MOO’s top holdings read like a who’s who of global agribusiness: Deere & Company (DE), Archer-Daniels-Midland (ADM), Nutrien (NTR), and Corteva Agriscience (CTVA) together represent nearly 30% of the fund. Each responds differently to grain price movements. Equipment makers benefit from farmer profitability, fertilizer companies see demand pull-through, and seed companies capture pricing power during planting season rallies.
What makes MOO particularly interesting in the current environment is the divergence between upstream and downstream agriculture. A 10% rise in grain prices lifts farm incomes and equipment orders, but simultaneously squeezes livestock producers, food processors, and restaurant chains that depend on cheap agricultural inputs. This report maps the full cross-commodity exposure chain from field to fork.

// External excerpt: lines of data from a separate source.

First-principles data

HSE06+D3 predicts that a 2D sheet of Ag$_2$HfCl$_6$ in P$\bar{3}$1m (4-layer slab) has an average distance from each atom to its closest neighbor of 2.520 Å, a z$_{max}$ − z$_{min}$ of the atomic positions of 20.93 Å and an average interlayer spacing of 6.006 Å.

PBEsol+D3(BJ) gives a neutral Ge interstitial in Cd$_4$Sn$_5$GeO$_{16}$ in P$\bar{1}$ (supercell size: 26 atoms, reference: pure elements) (remark: doubtful: it includes the strain energy of another functional's geometry) a formation energy of 0.27 eV.

vdW-DF3-opt1 predicts that a neutral S vacancy (site 2 of 2) in KTiS2 in R3m (28-atom cell, from the pure elements) (remark: doubtful: it includes the strain energy of another functional's geometry) has a formation energy of 3.81 eV.

HSE06 gives the (010) surface of Au$_4$Cu$_5$Zn in C2/m (d$_{slab}$ = 3.9 Å) a calculated electronic band gap of 0.00 eV.

PET-OMat-S (machine-learned potential) gives Rh$_2$Au$_3$Zn$_4$ in P$\bar{3}$m1 a volume of 15.3 Å3/atom.

HSE06 gives the (11$\bar{2}$0) surface of Zr$_2$AlC in R$\bar{3}$m (d$_{slab}$ = 4.9 Å) a near-Fermi-level density of states (DOS, window half-width ≈ 0.2 eV) of 0.540 states/eV per atom.

CHGNet 0.3.0 (machine-learned potential) predicts that the (11$\bar{2}$0) surface of Tl$_2$CrF$_6$ in P$\bar{3}$m1 (d$_{slab}$ = 8.7 Å) has a γ$_{surf}$ of 0.11 J m-2.

HSE06 predicts that a neutral As interstitial in Ga$_4$N$_2$PAs in Cm (cell size N$_{atoms}$ = 32) has a near-Fermi-level density of states (DOS, window half-width ≈ 0.4 eV) of 0.133 states/eV per atom.

r2SCAN gives MnCr$_2$TeO$_8$ in Cmmm (remark: not the ground state) a magnetic moment per atom of 0.75 μB/atom.

r2SCAN predicts that Ag substituting for Mg (10-fold site) in BaMg9Al3 in C2/m (1 in 36) has a lattice constant a of 5.754 Å, a b-axis lattice constant of 14.39 Å, a c-axis lattice parameter of 7.735 Å, a ⟨d$_{NN}$⟩ (dopant site, 10-fold coordination) of 2.952 Å and a per-atom volume change ΔV/V$_0$ of -1.115 %.

TM predicts that neutral Sb on the B site in GaBPSb in P3m1 (supercell size: 36 atoms, reference: pure elements) (remark: doubtful: it includes the strain energy of another functional's geometry) has a formation energy of 2.26 eV.

PET-OMAD-S (machine-learned potential) gives the (110) surface of SrCaPtAu in F$\bar{4}$3m (d$_{slab}$ = 5.1 Å) a γ$_{surf}$ of 0.48 J m-2.

HSE06 predicts that the (110) surface of PtPd3Au2 in P4/mmm (11.9 Å film) (remark: doubtful: it includes the strain energy of another functional's geometry) has a γ$_{surf}$ of 1.41 J m-2.

HSE06 predicts that ZrMo$_2$N$_3$ in P6$_3$/mcm has a near-Fermi-level density of states (DOS, window half-width ≈ 0.4 eV) of 0.388 states/eV per atom.

SOGGA gives the (100) surface of SrCuSeF in P4/nmm (d$_{slab}$ = 8.0 Å) an ionisation energy of 3.77 eV.

HSE06 predicts that a (111) film of EuPd3 (about 7 Å thick) has a vacuum work function of 3.56 eV.

HSE06 predicts that Zn incorporated on the Al sublattice (site 1 of 2) in RbAlS$_2$ in C2 (doped with 25% zinc) has a calculated largest energy gap near the Fermi level of 3.925 eV, a calculated E$_{LUMO}$ − E$_{HOMO}$ of 0.000 eV, a total spin moment per cell of 1 μB and a maximum local spin moment of 0.151 μB.

r2SCAN gives a 2D sheet of Cu$_2$SnCl$_6$ a conduction band minimum below the vacuum level of 5.03 eV.

r2SCAN gives a neutral Sc vacancy defect in ScPt$_2$Zn$_3$ in P6/mmm (cell size N$_{atoms}$ = 36) a near-Fermi-level density of states (DOS, window half-width ≈ 0.4 eV) of 0.448 states/eV per atom.

SevenNet-l3i5 (machine-learned potential) predicts that Zn incorporated on the Cu sublattice (site 1 of 4) in Mg$_3$ZrCu$_8$ in P3m1 (on 1 of 24 sublattice sites) has a substitution energy of -0.28 eV.

HSE12 gives the (10$\bar{1}$0) surface of Ca$_3$Pd$_2$Ga$_3$Ge in P$\bar{6}$2m (d$_{slab}$ = 6.3 Å) a calculated electronic band gap of 0.00 eV.

HSE06 predicts that Nb incorporated on the Ga sublattice in IGZO in R3m (on 1 of 4 sublattice sites) (remark: doubtful: the moment doesn't fit the electron count, so bands are partly filled on this k-mesh) has a calculated largest energy gap near the Fermi level of 2.759 eV, a calculated E$_{LUMO}$ − E$_{HOMO}$ of 0.000 eV, a total spin moment per cell of 1.25 μB and a maximum local spin moment of 0.960 μB. Experiment gives undoped InGaZnO4 (R-3m) a band gap of 3.27 eV (powder, optical gap).

r2SCAN predicts that a neutral C vacancy (next to 3 Sc and 3 Y) in YSc3C2S2 in P3m1 (32-atom cell, from the pure elements) has a formation energy of 1.77 eV.

r2SCAN predicts that RbTlI$_2$ in R$\bar{3}$m (remark: doubtful) has a hole effective mass m$_h$* harmonically averaged over directions of 1.396 m_0.

PBEsol gives a neutral N interstitial in nickel nitride in P6$_3$22 (24-atom cell, N-rich growth conditions) a formation energy of 1.57 eV.

PBEsol predicts that the (11$\bar{2}$0) surface of HfZrSbAs in P$\bar{3}$m1 (d$_{slab}$ = 5.8 Å) has a vacuum work function of 4.13 eV.

HSEsol predicts that the (11-20) surface of La6RhCo2 in P-31m (13.9 Å film) has a vacuum work function of 2.67 eV.

HSE06 gives In4AlSb5 in I-4 a calculated largest energy gap near the Fermi level of 0.720 eV and a calculated E$_{LUMO}$ − E$_{HOMO}$ of 0.720 eV.

HSEsol gives the (11$\bar{2}$0) surface of GaB$_2$P$_2$Sb in P3m1 (d$_{slab}$ = 9.0 Å) an ionisation energy of 5.21 eV.

PET-OMat-S (machine-learned potential) gives Mo incorporated on the Zr sublattice in CdI2-type zirconium ditelluride (on 1 of 9 sublattice sites) (remark: doubtful: it includes the strain energy of another functional's geometry) a substitution energy of 2.89 eV.

mBEEF predicts that the (110) surface of Sc$_2$FePt in P4/mmm (d$_{slab}$ = 9.0 Å) (remark: doubtful: it includes the strain energy of another functional's geometry) has a γ$_{surf}$ of 1.61 J m-2.

r2SCAN+D3(BJ)+SOC gives the (100) surface of BaZn$_2$AlSn in I4mm (d$_{slab}$ = 9.2 Å) a near-Fermi-level density of states (DOS, window half-width ≈ 0.2 eV) of 0.417 states/eV per atom.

Understanding MOO Exposure
The VanEck Agribusiness ETF (MOO) offers diversified exposure to the agriculture cycle, but its composition creates nuanced sensitivity to different commodity price regimes. MOO holds approximately 55 stocks spanning farm equipment, fertilizers, seed technology, grain trading, and animal health. This diversification means MOO never captures 100% of a grain price rally, but it also provides downside protection when any single commodity collapses.
MOO’s largest sector exposure is farm equipment and machinery, led by Deere & Company (DE) at roughly 8% of the fund. This matters because equipment demand lags grain prices by 6-12 months. When soybean and corn prices surge, farmers book record profits and then invest in new tractors and combines during the following planting season. This delayed transmission mechanism means MOO often underperforms pure grain futures during the initial price spike but continues rising after grain prices stabilize.
The fertilizer component, anchored by Nutrien (NTR) and Mosaic (MOS), provides the most direct correlation to crop prices. When grains rise, farmers increase planted acreage and application rates, driving demand for potash, phosphate, and nitrogen. During the 2021-2022 agriculture supercycle, fertilizer stocks outperformed every other agribusiness subsector, with NTR gaining over 80% in twelve months.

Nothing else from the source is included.